# SELECTED TEXT
Skip to content

Container Image Analysis & Recommendations

This document evaluates Platform-Mesh container images regarding security, maintenance, and potential improvements.

Executive Summary

Key Findings:

  • Security: 15 of 37 images (41%) have critical CVEs in the current release (0.1.1)
  • Maintenance: Core components use Renovate, but many images are outdated
  • Improvement Potential: 18 of 37 images (49%) can be replaced with Chainguard alternatives

1. CVE Status & Maintenance Assessment

Current State (Release 0.1.1)

Critical Security Issues:

  • 15 images with critical CVEs (see security-scan.md for details)
  • Most critical: PostgreSQL images (7-9 critical CVEs), Keycloak (4 critical), Flux controllers (4-7 critical)

Positive Aspects:

  • ✅ Renovate configured for core Platform-Mesh operator repositories
  • ✅ Commit signing enabled (including Renovate commits)
  • ✅ Some operators show clean CVE scans (platform-mesh-operator: 0 CVEs)

Concerns:

  • ⚠️ Many outdated images (see version gaps in images.md)
  • ⚠️ Inconsistent version pinning: OCM controller pinned by digest, ETCD Druid uses latest
  • ⚠️ No container image signing (required for SLSA compliance)
  • ⚠️ Release management appears ad-hoc (per-PR releases)
  • ⚠️ Changelogs are git diffs only

Maintenance & Update Process

Current Process:

  • Platform-Mesh releases controlled via helm-releases repository
  • "Upstream Images" repos for Keycloak and PostgreSQL using Bitnami base images
  • Builder images use golang:1.25 (not distroless/minimal)

Answered Questions:

Why "Upstream Images" repositories?

  • Platform-Mesh uses separate "upstream-images" repos because they're rebasing Bitnami images
  • Bitnami provides well-maintained base images for Keycloak and PostgreSQL
  • The custom repos allow Platform-Mesh to add specific configurations while benefiting from Bitnami's security patching

Open Questions:

  • Can individual images be updated independently for critical CVEs?
  • What's the approval process for image version changes?

# INSTRUCTIONS FOR THE TASK
According to the container image analysis, how many of the 37 images can be replaced with Chainguard alternatives?

# ENTRIES PROVIDED
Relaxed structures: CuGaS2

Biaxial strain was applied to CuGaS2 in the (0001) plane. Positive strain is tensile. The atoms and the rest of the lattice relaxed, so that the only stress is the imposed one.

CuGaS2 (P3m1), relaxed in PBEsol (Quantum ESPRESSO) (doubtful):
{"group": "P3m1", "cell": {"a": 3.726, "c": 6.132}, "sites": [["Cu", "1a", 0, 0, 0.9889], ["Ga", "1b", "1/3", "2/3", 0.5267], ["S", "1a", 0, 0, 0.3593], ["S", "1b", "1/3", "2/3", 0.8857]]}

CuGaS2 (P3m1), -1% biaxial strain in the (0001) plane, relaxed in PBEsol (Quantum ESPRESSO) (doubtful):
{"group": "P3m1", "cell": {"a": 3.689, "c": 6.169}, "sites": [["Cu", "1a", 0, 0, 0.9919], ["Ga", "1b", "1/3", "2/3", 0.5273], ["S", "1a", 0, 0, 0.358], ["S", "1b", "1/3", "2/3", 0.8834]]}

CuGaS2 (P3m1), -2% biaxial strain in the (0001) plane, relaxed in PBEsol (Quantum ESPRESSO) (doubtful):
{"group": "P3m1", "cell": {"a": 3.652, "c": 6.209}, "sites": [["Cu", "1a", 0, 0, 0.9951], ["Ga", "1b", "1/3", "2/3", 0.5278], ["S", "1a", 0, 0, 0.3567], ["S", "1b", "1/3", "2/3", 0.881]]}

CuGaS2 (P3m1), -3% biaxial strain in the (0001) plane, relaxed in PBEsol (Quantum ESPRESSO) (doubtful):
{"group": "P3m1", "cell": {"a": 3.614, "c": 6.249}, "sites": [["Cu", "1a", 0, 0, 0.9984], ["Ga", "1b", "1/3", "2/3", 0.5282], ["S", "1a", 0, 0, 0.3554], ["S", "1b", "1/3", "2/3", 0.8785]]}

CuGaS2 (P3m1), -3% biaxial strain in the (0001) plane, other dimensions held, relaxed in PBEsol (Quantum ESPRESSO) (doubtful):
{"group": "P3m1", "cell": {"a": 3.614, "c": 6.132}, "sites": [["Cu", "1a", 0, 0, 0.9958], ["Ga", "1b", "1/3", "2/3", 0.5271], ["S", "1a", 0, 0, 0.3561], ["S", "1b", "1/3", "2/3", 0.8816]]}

...

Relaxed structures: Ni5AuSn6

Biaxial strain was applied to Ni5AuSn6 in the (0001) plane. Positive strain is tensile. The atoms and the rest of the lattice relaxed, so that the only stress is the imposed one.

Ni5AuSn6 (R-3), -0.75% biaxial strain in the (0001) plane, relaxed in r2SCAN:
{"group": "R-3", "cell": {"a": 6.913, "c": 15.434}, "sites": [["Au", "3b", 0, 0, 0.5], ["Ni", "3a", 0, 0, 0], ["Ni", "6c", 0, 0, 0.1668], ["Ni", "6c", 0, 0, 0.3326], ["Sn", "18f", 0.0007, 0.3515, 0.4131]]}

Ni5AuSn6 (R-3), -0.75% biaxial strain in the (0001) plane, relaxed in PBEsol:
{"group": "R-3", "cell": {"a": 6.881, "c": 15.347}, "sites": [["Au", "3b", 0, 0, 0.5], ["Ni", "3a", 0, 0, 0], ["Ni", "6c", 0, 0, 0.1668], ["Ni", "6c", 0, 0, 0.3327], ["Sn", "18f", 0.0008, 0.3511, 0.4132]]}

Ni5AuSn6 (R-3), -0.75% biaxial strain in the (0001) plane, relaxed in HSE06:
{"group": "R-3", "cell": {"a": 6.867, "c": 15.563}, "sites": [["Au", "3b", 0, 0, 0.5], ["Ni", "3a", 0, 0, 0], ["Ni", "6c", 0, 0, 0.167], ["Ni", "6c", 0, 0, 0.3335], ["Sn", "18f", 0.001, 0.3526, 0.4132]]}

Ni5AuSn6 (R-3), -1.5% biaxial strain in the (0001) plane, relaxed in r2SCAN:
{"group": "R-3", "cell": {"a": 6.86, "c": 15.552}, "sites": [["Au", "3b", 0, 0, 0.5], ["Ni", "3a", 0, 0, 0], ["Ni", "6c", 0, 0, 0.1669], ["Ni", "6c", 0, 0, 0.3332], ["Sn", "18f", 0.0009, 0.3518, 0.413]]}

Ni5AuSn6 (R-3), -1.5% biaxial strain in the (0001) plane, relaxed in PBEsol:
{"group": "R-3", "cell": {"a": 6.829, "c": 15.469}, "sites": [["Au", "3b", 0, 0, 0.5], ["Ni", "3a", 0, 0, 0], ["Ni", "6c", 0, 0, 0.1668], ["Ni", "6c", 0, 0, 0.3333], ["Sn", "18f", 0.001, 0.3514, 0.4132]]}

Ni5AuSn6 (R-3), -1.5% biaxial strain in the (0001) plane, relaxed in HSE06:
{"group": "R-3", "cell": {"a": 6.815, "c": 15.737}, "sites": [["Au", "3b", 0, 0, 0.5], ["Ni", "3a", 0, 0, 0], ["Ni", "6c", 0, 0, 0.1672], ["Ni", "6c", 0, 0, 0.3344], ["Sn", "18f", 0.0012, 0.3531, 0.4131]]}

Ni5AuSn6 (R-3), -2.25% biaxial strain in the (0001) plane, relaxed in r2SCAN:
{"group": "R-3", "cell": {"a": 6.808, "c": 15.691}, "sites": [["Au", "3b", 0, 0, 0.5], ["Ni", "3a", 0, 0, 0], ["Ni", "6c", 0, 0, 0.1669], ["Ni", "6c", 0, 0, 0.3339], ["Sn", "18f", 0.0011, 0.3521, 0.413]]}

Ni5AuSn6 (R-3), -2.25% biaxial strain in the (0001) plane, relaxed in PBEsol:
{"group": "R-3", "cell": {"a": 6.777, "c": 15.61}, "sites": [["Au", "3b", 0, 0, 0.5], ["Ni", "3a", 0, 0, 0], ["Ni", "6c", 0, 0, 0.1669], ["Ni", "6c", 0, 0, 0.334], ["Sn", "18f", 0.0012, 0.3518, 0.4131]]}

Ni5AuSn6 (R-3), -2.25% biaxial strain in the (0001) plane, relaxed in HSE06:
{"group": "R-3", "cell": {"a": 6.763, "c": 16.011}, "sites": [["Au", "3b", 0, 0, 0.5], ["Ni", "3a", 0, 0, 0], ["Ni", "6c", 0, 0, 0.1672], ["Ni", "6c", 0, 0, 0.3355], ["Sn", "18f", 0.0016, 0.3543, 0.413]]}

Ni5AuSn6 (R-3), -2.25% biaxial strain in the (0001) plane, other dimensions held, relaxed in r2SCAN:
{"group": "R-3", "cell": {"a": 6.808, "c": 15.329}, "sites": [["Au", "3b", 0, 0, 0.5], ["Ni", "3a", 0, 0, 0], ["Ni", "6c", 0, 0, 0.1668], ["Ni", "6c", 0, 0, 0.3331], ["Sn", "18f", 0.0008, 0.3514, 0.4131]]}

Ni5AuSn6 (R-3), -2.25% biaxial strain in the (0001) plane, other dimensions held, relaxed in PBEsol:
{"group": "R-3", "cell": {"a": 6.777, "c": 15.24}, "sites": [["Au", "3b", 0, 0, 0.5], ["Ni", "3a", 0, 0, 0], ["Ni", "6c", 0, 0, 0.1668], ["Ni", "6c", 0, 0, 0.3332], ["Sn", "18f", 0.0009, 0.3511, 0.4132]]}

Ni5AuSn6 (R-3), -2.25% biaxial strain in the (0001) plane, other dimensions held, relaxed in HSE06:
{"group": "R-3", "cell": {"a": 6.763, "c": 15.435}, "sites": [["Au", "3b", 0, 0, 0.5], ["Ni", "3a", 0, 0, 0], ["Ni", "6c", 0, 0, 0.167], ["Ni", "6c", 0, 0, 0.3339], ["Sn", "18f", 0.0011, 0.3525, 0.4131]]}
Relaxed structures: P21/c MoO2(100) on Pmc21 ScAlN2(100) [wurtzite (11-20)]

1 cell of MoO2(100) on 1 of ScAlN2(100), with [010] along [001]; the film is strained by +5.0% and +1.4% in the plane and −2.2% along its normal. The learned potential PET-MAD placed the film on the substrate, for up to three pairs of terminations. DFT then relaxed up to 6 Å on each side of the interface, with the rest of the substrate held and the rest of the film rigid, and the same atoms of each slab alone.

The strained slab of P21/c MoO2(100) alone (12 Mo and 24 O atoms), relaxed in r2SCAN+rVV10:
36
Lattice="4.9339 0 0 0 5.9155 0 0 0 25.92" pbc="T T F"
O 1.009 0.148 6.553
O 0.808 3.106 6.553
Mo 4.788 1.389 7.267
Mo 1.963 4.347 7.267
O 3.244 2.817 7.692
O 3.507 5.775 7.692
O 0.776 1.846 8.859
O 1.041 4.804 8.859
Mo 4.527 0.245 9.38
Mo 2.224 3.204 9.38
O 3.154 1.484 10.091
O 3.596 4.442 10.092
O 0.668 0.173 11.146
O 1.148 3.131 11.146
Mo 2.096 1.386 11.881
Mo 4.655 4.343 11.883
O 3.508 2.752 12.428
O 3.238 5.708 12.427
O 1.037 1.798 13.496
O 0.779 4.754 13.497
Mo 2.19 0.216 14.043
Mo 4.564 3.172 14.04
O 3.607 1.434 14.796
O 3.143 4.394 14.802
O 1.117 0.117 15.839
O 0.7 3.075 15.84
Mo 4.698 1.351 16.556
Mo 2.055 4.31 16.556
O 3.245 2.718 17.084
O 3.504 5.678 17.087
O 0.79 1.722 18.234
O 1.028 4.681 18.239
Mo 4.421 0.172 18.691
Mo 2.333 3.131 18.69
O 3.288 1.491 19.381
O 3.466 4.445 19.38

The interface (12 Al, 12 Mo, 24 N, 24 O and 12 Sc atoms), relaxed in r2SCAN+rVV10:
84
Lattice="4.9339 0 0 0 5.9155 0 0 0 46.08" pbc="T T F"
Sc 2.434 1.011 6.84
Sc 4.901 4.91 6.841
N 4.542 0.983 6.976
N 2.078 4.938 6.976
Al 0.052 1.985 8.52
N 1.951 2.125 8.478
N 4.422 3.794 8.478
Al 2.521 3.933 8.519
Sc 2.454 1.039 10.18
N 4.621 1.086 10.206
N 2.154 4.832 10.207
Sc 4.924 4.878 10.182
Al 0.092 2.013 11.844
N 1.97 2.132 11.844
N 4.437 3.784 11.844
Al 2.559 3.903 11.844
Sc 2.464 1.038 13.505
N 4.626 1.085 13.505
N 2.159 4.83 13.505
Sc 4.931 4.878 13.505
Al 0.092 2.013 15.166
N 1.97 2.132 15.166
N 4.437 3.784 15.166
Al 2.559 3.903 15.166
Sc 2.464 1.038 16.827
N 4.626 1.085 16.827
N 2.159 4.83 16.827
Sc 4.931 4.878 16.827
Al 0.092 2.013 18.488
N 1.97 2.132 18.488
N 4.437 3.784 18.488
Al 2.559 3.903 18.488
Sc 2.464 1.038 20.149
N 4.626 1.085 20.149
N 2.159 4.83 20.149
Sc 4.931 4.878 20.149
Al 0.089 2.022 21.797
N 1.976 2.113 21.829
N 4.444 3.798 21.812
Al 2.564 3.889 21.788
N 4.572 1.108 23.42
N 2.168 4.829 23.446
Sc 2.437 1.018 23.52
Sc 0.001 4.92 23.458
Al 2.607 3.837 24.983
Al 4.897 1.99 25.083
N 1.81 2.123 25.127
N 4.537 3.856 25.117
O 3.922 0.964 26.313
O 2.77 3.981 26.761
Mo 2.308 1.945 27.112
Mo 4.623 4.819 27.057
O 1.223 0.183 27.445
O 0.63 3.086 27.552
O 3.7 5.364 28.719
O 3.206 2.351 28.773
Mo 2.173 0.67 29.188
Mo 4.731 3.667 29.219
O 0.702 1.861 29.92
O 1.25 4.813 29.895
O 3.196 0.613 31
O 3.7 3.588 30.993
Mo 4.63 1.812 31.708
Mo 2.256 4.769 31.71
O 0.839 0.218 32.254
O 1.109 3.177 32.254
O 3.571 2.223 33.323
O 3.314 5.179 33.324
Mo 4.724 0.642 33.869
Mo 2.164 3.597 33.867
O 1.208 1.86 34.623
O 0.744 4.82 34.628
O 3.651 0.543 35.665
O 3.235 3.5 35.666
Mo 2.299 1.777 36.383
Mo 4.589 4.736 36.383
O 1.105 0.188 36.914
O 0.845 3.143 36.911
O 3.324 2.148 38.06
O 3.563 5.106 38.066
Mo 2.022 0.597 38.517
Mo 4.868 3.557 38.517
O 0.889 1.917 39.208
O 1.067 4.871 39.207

# EXPECTED OUTPUT
18 of the 37 images (49%).